For my session today at Tappedin, I have work diligently on my Web pages for educators who would like to know more about Thanksgiving and the history of Massachusetts in the time period of the 1620s. As a triple Mayflower descendant, I enjoy learning about these people and the struggles and hardships they faced in the new world.
As family life in this country changes, it is often the case that we only gather together in the fall to celebrate family on the fourth Thursday of November.
But, what does this have to do with the life of those who came to America sailing from England and Holland to seek a new life? The real answer is... not much.
The people we call "Pilgrim" were devoutly religious and would be surprised to find out that the life they led in Plymouth, MA has been romanticized and has become highly controversial.
There are only two primary sources to rely upon for information about the feast of the fall of 1621. One is William Bradford’s diary “Of Plymouth Plantation” and Edward Winslow’s “Mourt’s Relation”.
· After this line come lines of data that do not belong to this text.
First-principles data

| crystal | space group | case | theory | ΔHf (EF = E_VBM + Eg/2) [eV] |
|---|---|---|---|---|
| InAlN2 | Pmc2_1 | In-on-Al antisite defect (InAl), host decomposition products as atomic reservoirs | r2SCAN with HSE06 band edges | 0.28 |
| TeSe | P1 | H at an interstitial site (H_i), defect formation energy minimized over growth conditions | r2SCAN+rVV10 with HSE06 band edges | 1.42 |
First-principles data

Within transition-state theory on r2SCAN+rVV10, the reaction [C6H4N3]* + Hf(NMe2)4 → NMe2* + [C6H4N3]Hf(NMe2)3 (Hf(NMe2)4 = tetrakis(dimethylamido)hafnium) at a full inhibitor layer of benzotriazole (bound by benzotriazole + OH* → C6H4N3* + H2O; 2.1 per nm²) on amorphous SiO2 with 4.1×10¹⁴ OH/cm² (10 Pa gas pressure, 1.45 nm² cell) (remark: not checked against measurements; an unconfirmed saddle; one patch of a glass that a learned potential made; the slab has a lower form; with estimated vibrations) is found to have a log10 of the prefactor of the reaction from the adsorbed state in s⁻¹ at 250 °C of 10.5 and a log10 of the rate constant from the adsorbed state in s⁻¹ at 250 °C of 2.9.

This gathering, with food and games was a secular celebration of harvest attended by 50 colonists and 90 native people. After the first winter, where over half of those who came on the Mayflower died, only four married women and five adolescent girls survived to prepare the food for this one-time event. (Think about that while you prepare to cook your turkey!)
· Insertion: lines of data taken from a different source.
DFT results

* (1 0 0) Pb2SnSSe2 surface (space group Imm2), 4.2 Å thin film: SCAN CBM depth below vacuum 3.30 eV
* (1 0 0) intermetallic HfIr2In surface (space group I4/mmm), 6.4 Å thin film: PET-MAD-S 1.6 (machine-learned potential) surface energy per unit area 2.07 J/m2
* Ti2IrSi2 (titanium iridium silicide) (space group P4/mbm), (1 0 0) slab, 12.2 Å thin film: DFT-HSE06 (remark: doubtful: it includes the strain energy of another functional's geometry) surface energy per unit area 2.45 J/m2
* LaMn3Ge2 (space group P63/mmc): WC density of states within about 0.4 eV of the Fermi energy 1.018 states/eV per atom, spin polarisation in the vicinity of the Fermi level -31.13 %, maximum local spin moment 2.782 μB
* Ca2CdO3 (calcium cadmium oxide) (space group Immm), (0 0 1) slab, 15.0 Å thin film: r2SCAN+D3(BJ) CBM depth below vacuum 1.57 eV
* 1T-NbSe2 (space group P-3m1), Sr substituting for Nb, 1 in 9: r2SCAN+rVV10 ΔE_sub 0.38 eV
* (1 0 0) intermetallic Rh2ZnIn2 surface (space group P4/mbm), 13.0 Å thin film: DFT-HSE06 computed band-gap energy 0.00 eV
* Ir2CoZn (space group R3m), (11-20) surface, 8.1 Å film: DFT-PBEsol magnetic moment per atom 0.54 μB per atom
* In3AlN4 (indium aluminum nitride) (space group P3m1), point defect Sn_Al (site 2 of 2), 25% Sn doping: DFT (LDA) (remark: doubtful) total magnetic moment per cell 0.000 μB, maximum local spin moment 0.000 μB
* lithium orthoantimonate (Li3SbO4) (space group P2/c), (1 1 0) slab, 7.6 Å thin film: EV93 CBM depth below vacuum 2.27 eV
* Ta2NbCN2 (space group P3m1), point defect O_N (next to 6 Ta), 1 of 8 replaced: PBEsol+DMFT highest long-lived on-site d-electron moment in the paramagnetic (PM) phase 0.079 μB, largest instantaneous d-shell magnetic moment 1.623 μB
* Hf4CuP (hafnium copper phosphide) (space group P4/mcc): DFT-HSE06 (remark: doubtful: it includes the strain energy of another functional's geometry) enthalpy of formation -0.54 eV per atom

A Puritan day of thanksgiving was considered to be a day of prayer spent in a church and had nothing to do with this feast. The native people also gave thanks every day to the Creator for the life they were given.
Today’s event is considered a day of civic authority and has been in the making since the late 1830’s or early 1840’s. Abraham Lincoln made it a national holiday during the Civil War as he hoped it would further unity of our country.
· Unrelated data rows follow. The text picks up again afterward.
Calculated properties

Crystal & Symmetry & System & Theory & Remark & Result & measured \\
\hline
TiVCr2N4 & Pmm2 & at 1.5 GPa & HSE06 & doubtful & largest on-site spin moment 2.642 μB & - \\
Au1 Mn5 & Cmmm, orthorhombic & - & optB86b-vdW & doubtful: it includes the strain energy of another functional's geometry & formation enthalpy 0.29 eV atom⁻¹ & - \\
As1 In6 P4 Sb1 & P3m1, trigonal & external pressure of 6 GPa & PBEsol & - & mean atomic volume 25.0 A^3/atom & - \\
C1 Cl3 F3 Sn1 & C2/m, monoclinic & - & r²SCAN+rVV10+SOC & - & mean atomic volume 22.7 A^3/atom & - \\
Pb3Mg3SSe5 & P3m1 & - & r2SCAN & - & mean atomic volume 24.4 A^3/atom & - \\
Cd3 Mg3 S4 Se2 & P3m1, trigonal & biaxially strained by -1.5% in the (0001) plane & PBEsol+D3 & - & CBM effective mass 0.17 mₑ & - \\
Cl1 O1 Yb1 & R$\bar{3}$m, rhombohedral & under uniaxial strain of -3% in the [11$\bar{2}$0] direction & MS1 & 4f levels left out & hole effective mass m$_h$* harmonically averaged over directions 2.000 mₑ & - \\
TiMo2CrN4 & P3m1 & - & r2SCAN & - & mean atomic volume 9.5 A^3/atom & - \\
ordered Hf$_{0.5}$Ti$_{0.5}$VN$_2$ & Pmm2, orthorhombic & uniaxially strained by +1.6% along [001], zero transverse strain & r2SCAN & - & average nearest-neighbour interatomic distance 2.088 Å; shortest center-to-vertex distance in the Ti coordination polyhedron 2.067 Å; d$_{max}$ from Ti to its first coordination shell 2.223 Å & - \\
β-ZrSi & Cmcm, orthorhombic & - & HSE06 & - & calculated energy gap 0.00 eV & ZrSi (phase not stated): band gap 0 eV (metallic, no gap) \\
Al1 La1 O6 Pt1 & P312, trigonal & - & r2SCAN & - & mean atomic volume 12.9 A^3/atom & - \\
LiPAsN & I212121 & - & PBEsol & - & hole effective mass m$_h$* harmonically averaged over directions 0.274 mₑ & - \\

Today, teachers, with limited time and resources, have a difficult road ahead of them to accurate depict history and to relate it to life in modern times. Some schools do not allow any celebrations or mention of celebrations during school time. What should teachers focus on?
· Lives of the Pilgrims (and the history of the time period)
· Oral history and traditions of the Native people
· Museums, monuments and symbols of history
· Be respectful and learn to say “thank you”
What will you teach and how will you do it?